For years, school officials have used detention, remedial classes, summer school and suspensions to turn around poorly behaved, underachieving middle school students, with little results. Now they are introducing a program that will pay students up to $100 per month for displaying good behavior.

Beginning in October, 3,000 students at 14 middle schools will be eligible to earn up to 50 points per month and be paid $2 per point for attending class regularly and on time, turning in homework, displaying manners and earning high marks. A maximum of $2.7 million has been set aside for the program, and the money students earn will be deposited every two weeks into bank accounts the system plans to open for them.

Washington D.C. Schools Chancellor Michelle Reese made the announcement of her plans as a way to boost the district’s rotten school performance. Your gut reaction for or against this this idea must be tempered by the sadness for any school that has gotten so bad where this extreme move becomes necessary. If you think about it, the program has a reasonable ring to it as an alternative to the overtly negative reinforcement I’m sure is in effect at these schools.

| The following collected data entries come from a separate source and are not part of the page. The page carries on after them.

DFT results

Q: What does r²SCAN give for Y$_{2}$Mo$_{2}$Si$_{2}$C [C2/m, #12]?
A: The mean Bader atomic volume of yttrium is 15.1 Å^3, the mean Bader atomic volume of molybdenum is 17.6 Å^3, the mean Bader atomic volume of silicon is 21.5 Å^3 and the mean Bader atomic volume of carbon is 14.5 Å^3.

Q: What does r²SCAN give for Sr$_{3}$AuGe$_{3}$ [C2/m, #12]?
A: The mean Bader atomic volume of strontium is 20.6 Å^3, the mean Bader atomic volume of gold is 30.9 Å^3 and the mean Bader atomic volume of germanium is 32.5 Å^3.

Task: estimate the r²SCAN+U result for Sc3TiO6 [P-1].
Answer: mean Bader atomic volume of scandium 8.7 Å^3, mean Bader atomic volume of titanium 8.1 Å^3 and mean Bader atomic volume of oxygen 13.8 Å^3

Task: estimate the r²SCAN result for Hf$_{5}$Ru$_{4}$Ir [P4/mmm, #123].
Answer: mean Bader atomic volume of hafnium 12.7 Å^3, mean Bader atomic volume of ruthenium 20.9 Å^3 and mean Bader atomic volume of iridium 22.3 Å^3

Q: What does r²SCAN give for smithite (AgAsS$_{2}$)?
A: The mean Bader atomic volume of silver is 20.6 Å^3, the mean Bader atomic volume of arsenic is 18.7 Å^3 and the mean Bader atomic volume of sulfur is 23.3 Å^3.

Q: What does r²SCAN give for AgHfVO$_{5}$ [C2/c, #15]?
A: The mean Bader atomic volume of silver is 20.3 Å^3, the mean Bader atomic volume of hafnium is 10.0 Å^3, the mean Bader atomic volume of vanadium is 7.5 Å^3 and the mean Bader atomic volume of oxygen is 15.2 Å^3.

Q: What does r²SCAN+rVV10 give for La$_{2}$Mg$_{2}$Sb$_{3}$ [C2/m, #12]?
A: The mean Bader atomic volume of lanthanum is 25.3 Å^3, the mean Bader atomic volume of magnesium is 7.4 Å^3 and the mean Bader atomic volume of antimony is 47.3 Å^3.

Task: estimate the r²SCAN result for EuPdSn [Pnma, #62].
Answer: mean Bader atomic volume of europium 20.5 Å^3, mean Bader atomic volume of palladium 24.8 Å^3 and mean Bader atomic volume of tin 25.8 Å^3

Q: What does r²SCAN+rVV10 give for C$_{12}$H$_{12}$Cl$_{2}$N$_{2}$O$_{3}$ [P$\bar{1}$, #2]?
A: The mean Bader atomic volume of carbon is 9.0 Å^3, the mean Bader atomic volume of hydrogen is 6.0 Å^3, the mean Bader atomic volume of oxygen is 15.6 Å^3, the mean Bader atomic volume of nitrogen is 11.4 Å^3 and the mean Bader atomic volume of chlorine is 30.5 Å^3.

Q: What does r²SCAN give for Zr$_{6}$FeAg$_{2}$ [P$\bar{6}$2m, #189]?
A: The mean Bader atomic volume of zirconium is 18.7 Å^3, the mean Bader atomic volume of iron is 20.0 Å^3 and the mean Bader atomic volume of silver is 25.8 Å^3.

Task: estimate the r²SCAN result for Mg2Co3Ni [R-3m].
Answer: mean Bader atomic volume of magnesium 5.6 Å^3, mean Bader atomic volume of cobalt 16.8 Å^3 and mean Bader atomic volume of nickel 17.6 Å^3

Q: What does r²SCAN+U give for CaCoF$_{6}$ [R$\bar{3}$, #148]?
A: The mean Bader atomic volume of calcium is 12.1 Å^3, the mean Bader atomic volume of cobalt is 6.1 Å^3 and the mean Bader atomic volume of fluorine is 14.4 Å^3.

Q: What does r²SCAN+rVV10 give for HgSnSe [Cmme, #67]?
A: The mean Bader atomic volume of mercury is 27.3 Å^3, the mean Bader atomic volume of tin is 23.2 Å^3 and the mean Bader atomic volume of selenium is 29.1 Å^3.

Task: estimate the r²SCAN+rVV10 result for SnAs4S7 [P21/m].
Answer: mean Bader atomic volume of tin 20.9 Å^3, mean Bader atomic volume of arsenic 18.3 Å^3 and mean Bader atomic volume of sulfur 25.0 Å^3

Q: What does r²SCAN give for NaCuHfTeSe$_{2}$ [Cmcm, #63]?
A: The mean Bader atomic volume of sodium is 10.2 Å^3, the mean Bader atomic volume of copper is 14.2 Å^3, the mean Bader atomic volume of hafnium is 13.8 Å^3, the mean Bader atomic volume of tellurium is 37.7 Å^3 and the mean Bader atomic volume of selenium is 33.9 Å^3.

Q: What does r²SCAN+rVV10 give for Ba2SrGeO [P4/mmm]?
A: The mean Bader atomic volume of barium is 28.1 Å^3, the mean Bader atomic volume of strontium is 21.4 Å^3, the mean Bader atomic volume of germanium is 51.3 Å^3 and the mean Bader atomic volume of oxygen is 15.5 Å^3.

Q: What does r²SCAN give for LiCl·H$_{2}$O [Cmcm, #63]?
A: The mean Bader atomic volume of lithium is 3.5 Å^3, the mean Bader atomic volume of oxygen is 17.0 Å^3, the mean Bader atomic volume of hydrogen is 2.0 Å^3 and the mean Bader atomic volume of chlorine is 30.8 Å^3.

Q: What does r²SCAN+rVV10 give for PCl$_{5}$ [C2/m, #12]?
A: The mean Bader atomic volume of phosphorus is 6.4 Å^3 and the mean Bader atomic volume of chlorine is 28.4 Å^3.

Q: What does r²SCAN give for Fe3Co4Pt [P4/mmm]?
A: The mean Bader atomic volume of iron is 10.7 Å^3, the mean Bader atomic volume of cobalt is 11.2 Å^3 and the mean Bader atomic volume of platinum is 18.1 Å^3.

Task: estimate the r²SCAN+rVV10 result for C9H11FN6O2 [P-1].
Answer: mean Bader atomic volume of carbon 7.6 Å^3, mean Bader atomic volume of hydrogen 4.5 Å^3, mean Bader atomic volume of oxygen 16.8 Å^3, mean Bader atomic volume of nitrogen 14.7 Å^3 and mean Bader atomic volume of fluorine 16.0 Å^3

Task: estimate the r²SCAN result for NaInMo$_{2}$O$_{8}$ [P$\bar{1}$, #2].
Answer: mean Bader atomic volume of sodium 9.1 Å^3, mean Bader atomic volume of indium 11.5 Å^3, mean Bader atomic volume of molybdenum 11.2 Å^3 and mean Bader atomic volume of oxygen 18.0 Å^3

Task: estimate the r²SCAN result for DyMnGa [P$\bar{6}$2m, #189].
Answer: mean Bader atomic volume of dysprosium 18.0 Å^3, mean Bader atomic volume of manganese 18.1 Å^3 and mean Bader atomic volume of gallium 25.0 Å^3

Task: estimate the r²SCAN result for Y$_{3}$Rh$_{2}$Sn$_{7}$ [Cmmm, #65].
Answer: mean Bader atomic volume of yttrium 17.9 Å^3, mean Bader atomic volume of rhodium 23.1 Å^3 and mean Bader atomic volume of tin 27.1 Å^3

Task: estimate the r²SCAN result for Ba$_{3}$LaZn$_{4}$ [P4/mmm, #123].
Answer: mean Bader atomic volume of barium 30.9 Å^3, mean Bader atomic volume of lanthanum 26.8 Å^3 and mean Bader atomic volume of zinc 33.6 Å^3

I am lucky to live where I do, as are I’m sure many of you, where most of the kids strive for their best no matter what, and where the culture in the schools fosters and nurtures that. But we all know too that some schools in some places in the country aren’t so fortunate. In such a circumstance, a program that entices students to actually participate and learn in spite of themselves might not be such a bad thing. Cash certainly can work in that regard I suppose. What I also learned is that similar programs are already in effect elsewhere in the country:

…A cash-incentive program that pays high school students as much as $500 for earning a 3 or more on an Advanced Placement test has been launched in Alabama, Arkansas, Connecticut, Kentucky and Virginia.

What do you think? Bribing kids for good school performance—yea or nay? Can it work in the long term?